I didn’t sleep well last night.  The bed has a memory foam mattress (I think it was remembering someone else). I woke up feeling tired, achey and home sick.  I’m not that good at doing holidays, I like to be in my familiar habitat.  When I heard that it was raining in France and foggy in Wiltshire I felt a bit better about things, especially as the sun is shining here.

We are at Javier’s place in Nerja.  Nerja is a busy seaside town seething with elderly ex-pats, parking is almost impossible. Our little Andalusian villa is tucked away in an oasis of palm trees, orange trees and bougainvillea well away from the hubbub and zimmer frames.  We found Los Hamacus through Airbnb and it looked idyllic on the website.  It’s a quirky little place, a bit shabby around the edges and the garden is a jungle but we like it here.  Paul is happy because there’s a donkey in the next door garden. Javier is charming; he was still mopping floors and making beds when we arrived.  

The beach is just across the road but it’s steep and pebbly, not easy for walking.  We are having  a lazy day reading on the sunny verandah and drinking freshly squeezed oranges straight from the tree.  Actually I had the orange juice at breakfast and we’re now on to cold beers. We’re here until Saturday so plenty of time to relax.  I wish Javier would come and cut the grass.

let me out
quirky features

I wish Javier would cut the grass

freshly picked orange and tangerine

Sunday, 19 March 2017


Saturday night and Seville is really buzzing.  Paul and I took a taxi to the El Arenal, a historic 17th century Andalusian building tucked away in a side street to watch some flamenco. This was not touristy, cabaret flamenco.  This was truly authentic flamenco. We had seats right at the edge of the stage and I was just enthralled by it all. The dancing was amazing – so much energy and passion, castanets clicking like a rattlesnake ready to pounce.  

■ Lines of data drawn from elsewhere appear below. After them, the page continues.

First-principles data

Formula; Symmetry; Method; Lowest zone-centre optic mode frequency (negative when imaginary) [cm⁻¹]
indium aluminum nitride (In4AlN5); Cm; PBEsol; 92.29
magnesium hafnium sulfide (MgHf2S4); C2/m; PBEsol; 98.27
InGa2Al2P5; Cm; MACE-MPA-0 (machine-learned potential); 71.58
MgLaPd4In2; R-3m; PET-OMAD-S (machine-learned potential); 49.77
La3GeS2; P-3m1; PET-OMat-S (machine-learned potential); 75.07
cesium silver chloride (Cs2AgCl); Cmcm; MACE-MPA-0 (machine-learned potential); 16.63
Sc4BBi2; I4/mmm; PBEsol; 65.85
hafnium tantalum carbide (Hf2Ta2C3); C2/m; PET-OMAD-S (machine-learned potential); 143.1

DFT results

MS2 predicts that ScInAl2N4 [P2/m] (+2% biaxial strain in the (001) plane) has a theoretical minimum direct band gap of 2.218 eV.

Each dancer came on stage and stood motionless for the first moments absorbing the strums of the guitar, the clapping and the singing before suddenly launching themselves into the dance.  The singer (the cantaor) almost sounds as if he is in pain as he sings.  It was a truly memorable evening.

Afterwards we strolled back alongside the river to our hotel.  All the lights of the city seemed to be reflected in the water, it all looked magnificent.  There were crowds of people milling about but they seemed more like citizens of Seville rather than tourists. We felt very safe. This city is growing on me.

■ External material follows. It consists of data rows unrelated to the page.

According to SevenNet-0 (machine-learned potential), Na2FeCdAs2 in No. 115 has a lowest zone-center optical phonon frequency (negative if imaginary) of 41.92 cm^-1.

At the HSE06 level, a (110)-oriented surface of zinc-blende boron phosphide in No. 216 (14.4 Å film) shows a calculated minimum direct band gap of 2.174 eV. Experiment gives BP (F-43m) a smallest direct gap of 4.25 eV (film, photo- and electroreflectance).

According to r2SCAN, a (010)-oriented surface of TaWMo in No. 38 (4.5 Å film) has a specific surface energy of 3.08 J/m2.

At the PET-OMat-S+D3(BJ) (machine-learned potential) level, ZrSnS4 in P2/m shows a formation enthalpy of -1.05 eV per atom.

At the vdW-DF-cx level, Au substituting for Cu in tolbachite (CuCl2) in C2/m (25% Au) shows a largest single-site spin moment (m_max) of 0.018 μ_B.

At the PBE level, a (11-20)-oriented surface of Ga5P2As2Sb in No. 160 (6.1 Å film) shows a specific surface energy of 0.56 J/m2.

At the PBE+rVV10L level, a two-dimensional crystal of 1T-hafnium disulfide in No. 164 (4 layers) shows an electron affinity of 5.19 eV.

At the BLYP level, the neutral H interstitial in Hf2TiC3 in No. 139 (30-atom cell) shows a density of states within about 0.4 eV of the Fermi energy of 0.160 states/eV per atom.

As we walked through the back streets of Triana we suddenly heard the unmistakable sound of clapping, stomping and caterwauling coming from a bar.  I peered through the door but Paul had had enough and dragged me back to the hotel. Bah!

walking back to the hotel, yes that's me dancing in the street

Tomorrow (Sunday) we say goodbye to Seville and head south to the small seaside town of Nerja.

Saturday, 18 March 2017


It’s siesta time and we are back in our hotel room after a morning’s wander around the city.  There is some magnificent architecture, we started off at the palatial buildings of the Plaza de Espana and then drifted through the old streets in the vicinity of Alcazar and the cathedral.  We spent a lot of time dodging tour groups, horse and carriages, Segways and bicycles.  Every street corner had the usual tourist shop where you could buy a plastic fan or a polyester flamenco dress.

we decided not to join the lengthy queue for access to the Alacazar

We eventually managed to find our way off the tourist track and enjoyed a leisurely lunch of vino tinto and tapas in a street cafe. 

Tonight we are going to see some flamenco which I am really looking forward to but I guess you have to spend more than a couple of days in this city to discover the real Seville.